Anomalous transient amplification of waves in non-normal photonic media

TL;DR

This paper reveals that optical systems with unbalanced loss and gain, described by non-normal operators, can transiently amplify signals despite overall losses, opening new avenues for photonic and quantum optical device design.

Contribution

It introduces a mathematical framework for analyzing and designing non-normal optical media that can transiently amplify signals, despite overall dissipation.

Findings

Lossy systems can transiently amplify signals by several orders of magnitude.

A mathematical framework for non-normal wave dynamics is developed.

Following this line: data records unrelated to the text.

HSE predicts that Mg2ZnO3 (Pnma) has a theoretical smallest valence-to-conduction band separation at the same k-point of 4.46 eV. HSE gives tetragonal Ba2Sr2GeTe2 (I-4) a theoretical smallest valence-to-conduction band separation at the same k-point of 1.26 eV and a theoretical fundamental gap including spin–orbit effects of 1.19 eV. HSEsol predicts that trigonal SrCa2F6 (P-3m1) has a theoretical smallest valence-to-conduction band separation at the same k-point of 9.39 eV, a density of 3.72 g/cm³ and an energy above the convex hull of competing phases of 12 meV/atom. HSE predicts that tetragonal BiGaO3 (P4mm) has a theoretical smallest valence-to-conduction band separation at the same k-point of 3.80 eV. HSE predicts that monoclinic Cu2HgSiSe3S (Cm) has a theoretical smallest valence-to-conduction band separation at the same k-point of 1.08 eV and a theoretical fundamental gap including spin–orbit effects of 1.04 eV. HSE gives orthorhombic K2MgO2 (Ibam) a theoretical smallest valence-to-conduction band separation at the same k-point of 4.55 eV, a density of 2.63 g/cm³ and an energy above the convex hull of competing phases of 1 meV/atom. HSE predicts that triclinic LiCaLaWO6 (P-1) has a theoretical smallest valence-to-conduction band separation at the same k-point of 4.83 eV. As measured, PbTiO3 (macedonite, tetragonal, P4mm) has a density of 7.82 g/cm³ (natural mineral). HSE gives PbTiO3 (R-3) a theoretical smallest valence-to-conduction band separation at the same k-point of 4.17 eV, a theoretical fundamental gap including spin–orbit effects of 3.42 eV, a density of 5.45 g/cm³ and an energy above the convex hull of competing phases of -29 meV/atom. HSE predicts that Cs2GeTe3 (C2/m) has a theoretical smallest valence-to-conduction band separation at the same k-point of 1.53 eV and a theoretical fundamental gap including spin–orbit effects of 1.33 eV. HSE predicts that orthorhombic BaYAgTe3 (Cmcm) has a theoretical smallest valence-to-conduction band separation at the same k-point of 1.68 eV and a theoretical fundamental gap including spin–orbit effects of 1.09 eV. r2SCAN+U gives orthorhombic K2NiO3 (Pnma) a theoretical smallest valence-to-conduction band separation at the same k-point of 2.00 eV. HSE gives orthorhombic Na2TiAs2 (Ibam) a theoretical smallest valence-to-conduction band separation at the same k-point of 0.83 eV. HSE predicts that hexagonal Ca2PtO4 (P-62m) has a theoretical smallest valence-to-conduction band separation at the same k-point of 2.96 eV. HSE gives tetragonal BaUSiO6 (P42/m) a theoretical smallest valence-to-conduction band separation at the same k-point of 4.09 eV. r²SCAN gives NaCu3S2 (I-42d) a theoretical smallest valence-to-conduction band separation at the same k-point of 1.38 eV. HSE predicts that NaSr2GdSn12O16 (Pm) has a theoretical smallest valence-to-conduction band separation at the same k-point of 2.34 eV. HSE predicts that orthorhombic BaSi2O5 has a theoretical smallest valence-to-conduction band separation at the same k-point of 6.84 eV. In the lab, CuInSeS (alloy, I-42d) shows a band gap of 1.2 eV. HSE predicts that orthorhombic CuInSeS (I212121) has a theoretical smallest valence-to-conduction band separation at the same k-point of 0.98 eV and a theoretical fundamental gap including spin–orbit effects of 0.94 eV. Experimentally, Bi2O3 (β, tetragonal, P-421c) has a band gap of 2.58 eV. r2SCAN+rVV10 predicts that monoclinic Bi2O3 has a theoretical smallest valence-to-conduction band separation at the same k-point of 2.73 eV. HSE predicts that orthorhombic LaWB4 (Pbam) has a theoretical smallest valence-to-conduction band separation at the same k-point of 0.50 eV. In experiments on PbO (P4/nmm), the smallest direct gap is 2.84 eV (300 K, optical absorption). In experiments on PbO (phase not stated), the density is 9.3 g/cm³. HSE gives tetragonal PbO (I41/a) a theoretical smallest valence-to-conduction band separation at the same k-point of 3.24 eV, a density of 7.32 g/cm³ and an energy above the convex hull of competing phases of 38 meV/atom. HSE gives cubic Lu2Ge2O7 a theoretical smallest valence-to-conduction band separation at the same k-point of 5.50 eV, a theoretical fundamental gap including spin–orbit effects of 5.29 eV, a density of 8.53 g/cm³ and an energy above the convex hull of competing phases of 6 meV/atom. As measured, La2Mo3O12 (C2/c) has a band gap of 3.6 eV (crystalline La2Mo3O12 with isolated MoO4 tetrahedra, powder, diffuse reflectance) and a density of 4.77 g/cm³ (289 K). HSE predicts that monoclinic La2Mo3O12 (C2/c) has a theoretical smallest valence-to-conduction band separation at the same k-point of 5.26 eV, a density of 4.82 g/cm³ and an energy above the convex hull of competing phases of 21 meV/atom. HSE predicts that orthorhombic Ba2Ge5N8 (Pmn21) has a theoretical smallest valence-to-conduction band separation at the same k-point of 3.45 eV and a theoretical fundamental gap including spin–orbit effects of 3.45 eV.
| Formula | Space group | Method | Remark | Result |
|---|---|---|---|---|
| AgSn2As3 | Cc | r2SCAN+rVV10 | - | elongation of the equilibrium shape 1.1; sphericity of the equilibrium shape 0.96 |
| Hf2MoIn | P4/mmm | r2SCAN+rVV10 | - | elongation of the equilibrium shape 1; flatness of the equilibrium shape 1.25; share of the equilibrium shape on its main form of face 29 %; mean surface energy of the equilibrium shape 2.211 J/m²; formation energy of a 5 nm particle 0.064 eV per atom; sphericity of the equilibrium shape 0.94 |
| Sr3Ta4O12 | Im-3 | r2SCAN+rVV10 | - | elongation of the equilibrium shape 1; flatness of the equilibrium shape 1; mean surface energy of the equilibrium shape 1.489 J/m²; formation energy of a 5 nm particle -3.117 eV per atom; sphericity of the equilibrium shape 0.95 |
| Sc5SeS5 | C2/m | DFT-r2SCAN | - | elongation of the equilibrium shape 1.02; flatness of the equilibrium shape 1.156; share of the equilibrium shape on its main form of face 37 %; mean surface energy of the equilibrium shape 0.58 J/m²; formation energy of a 5 nm particle -2.019 eV per atom; sphericity of the equilibrium shape 0.81 |
| Ni4GeSi3 | P21/m | DFT-r2SCAN | - | elongation of the equilibrium shape 1.1; flatness of the equilibrium shape 1.07; mean surface energy of the equilibrium shape 1.68 J/m²; formation energy of a 5 nm particle -0.250 eV per atom; sphericity of the equilibrium shape 0.94 |
| Ba3Cu11 | Immm | r2SCAN+rVV10 | with most of the surface rearranged | elongation of the equilibrium shape 1.02; flatness of the equilibrium shape 1.102; mean surface energy of the equilibrium shape 0.97 J/m²; formation energy of a 5 nm particle 0.178 eV per atom; sphericity of the equilibrium shape 0.95 |
| Sc5Hf5Si6 | Amm2 | DFT-r2SCAN | - | elongation of the equilibrium shape 1.02; flatness of the equilibrium shape 1.227; mean surface energy of the equilibrium shape 1.82 J/m²; formation energy of a 5 nm particle -0.519 eV per atom; sphericity of the equilibrium shape 0.95 |
| Hf6ON | R-3 | r2SCAN+rVV10 | - | elongation of the equilibrium shape 1.01; flatness of the equilibrium shape 1; mean surface energy of the equilibrium shape 2.331 J/m²; formation energy of a 5 nm particle -0.982 eV per atom; sphericity of the equilibrium shape 0.95 |
| beta-TiCu3 | - | DFT-r2SCAN | - | elongation of the equilibrium shape 1.04; flatness of the equilibrium shape 1.05; share of the equilibrium shape on its main form of face 29 %; mean surface energy of the equilibrium shape 1.974 J/m²; formation energy of a 5 nm particle 0.097 eV per atom; sphericity of the equilibrium shape 0.95 |
| Sc3NiSi2 | Pnma | DFT-r2SCAN | - | elongation of the equilibrium shape 1.1; flatness of the equilibrium shape 1.15; share of the equilibrium shape on its main form of face 35 %; mean surface energy of the equilibrium shape 1.47 J/m²; formation energy of a 5 nm particle -0.586 eV per atom; sphericity of the equilibrium shape 0.93 |
| Ga2BiAs | I-42d | r2SCAN+rVV10 | - | elongation of the equilibrium shape 1.04; flatness of the equilibrium shape 1; share of the equilibrium shape on its main form of face 51 %; mean surface energy of the equilibrium shape 0.66 J/m²; formation energy of a 5 nm particle -0.048 eV per atom; sphericity of the equilibrium shape 0.95 |
| ZrWAl6 | P4/mmm | DFT-r2SCAN | - | elongation of the equilibrium shape 1.18; flatness of the equilibrium shape 1; share of the equilibrium shape on its main form of face 36 %; mean surface energy of the equilibrium shape 1.64 J/m²; formation energy of a 5 nm particle -0.125 eV per atom; sphericity of the equilibrium shape 0.94 |
| Hg3Te2Se | Imm2 | r2SCAN+rVV10 | - | elongation of the equilibrium shape 1.22; flatness of the equilibrium shape 1.04; share of the equilibrium shape on its main form of face 52 %; mean surface energy of the equilibrium shape 0.257 J/m²; formation energy of a 5 nm particle -0.110 eV per atom; sphericity of the equilibrium shape 0.92 |
| δ-AuSn | - | r2SCAN+rVV10 | with most of the surface rearranged | elongation of the equilibrium shape 1.05; flatness of the equilibrium shape 1; mean surface energy of the equilibrium shape 0.869 J/m²; formation energy of a 5 nm particle 0.014 eV per atom; sphericity of the equilibrium shape 0.98 |
| Sc4TeS2 | Cmcm | DFT-r2SCAN | - | elongation of the equilibrium shape 1.17; flatness of the equilibrium shape 1.06; share of the equilibrium shape on its main form of face 57 %; mean surface energy of the equilibrium shape 0.786 J/m²; formation energy of a 5 nm particle -1.449 eV per atom; sphericity of the equilibrium shape 0.88 |
| Sr2Ca2Bi2O | I4/mmm | r2SCAN+rVV10 | - | elongation of the equilibrium shape 1; flatness of the equilibrium shape 1.66; share of the equilibrium shape on its main form of face 43 %; mean surface energy of the equilibrium shape 0.71 J/m²; formation energy of a 5 nm particle -1.629 eV per atom; sphericity of the equilibrium shape 0.87 |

Design principles for non-normal power amplifiers are proposed.

Abstract

Dissipation is a ubiquitous phenomenon in dynamical systems encountered in nature because no finite system is fully isolated from its environment. In optical systems, a key challenge facing any technological application has traditionally been the mitigation of optical losses. Recent work has shown that a new class of optical materials that consist of a precisely balanced distribution of loss and gain can be exploited to engineer novel functionalities for propagating and filtering electromagnetic radiation. Here we show a generic property of optical systems that feature an unbalanced distribution of loss and gain, described by non-normal operators, namely that an overall lossy optical system can transiently amplify certain input signals by several orders of magnitude. We present a mathematical framework to analyze the dynamics of wave propagation in media with an arbitrary distribution of loss and gain and construct the initial conditions to engineer such non-normal power amplifiers. Our results point to a new design space for engineered optical systems employed in photonics and quantum optics.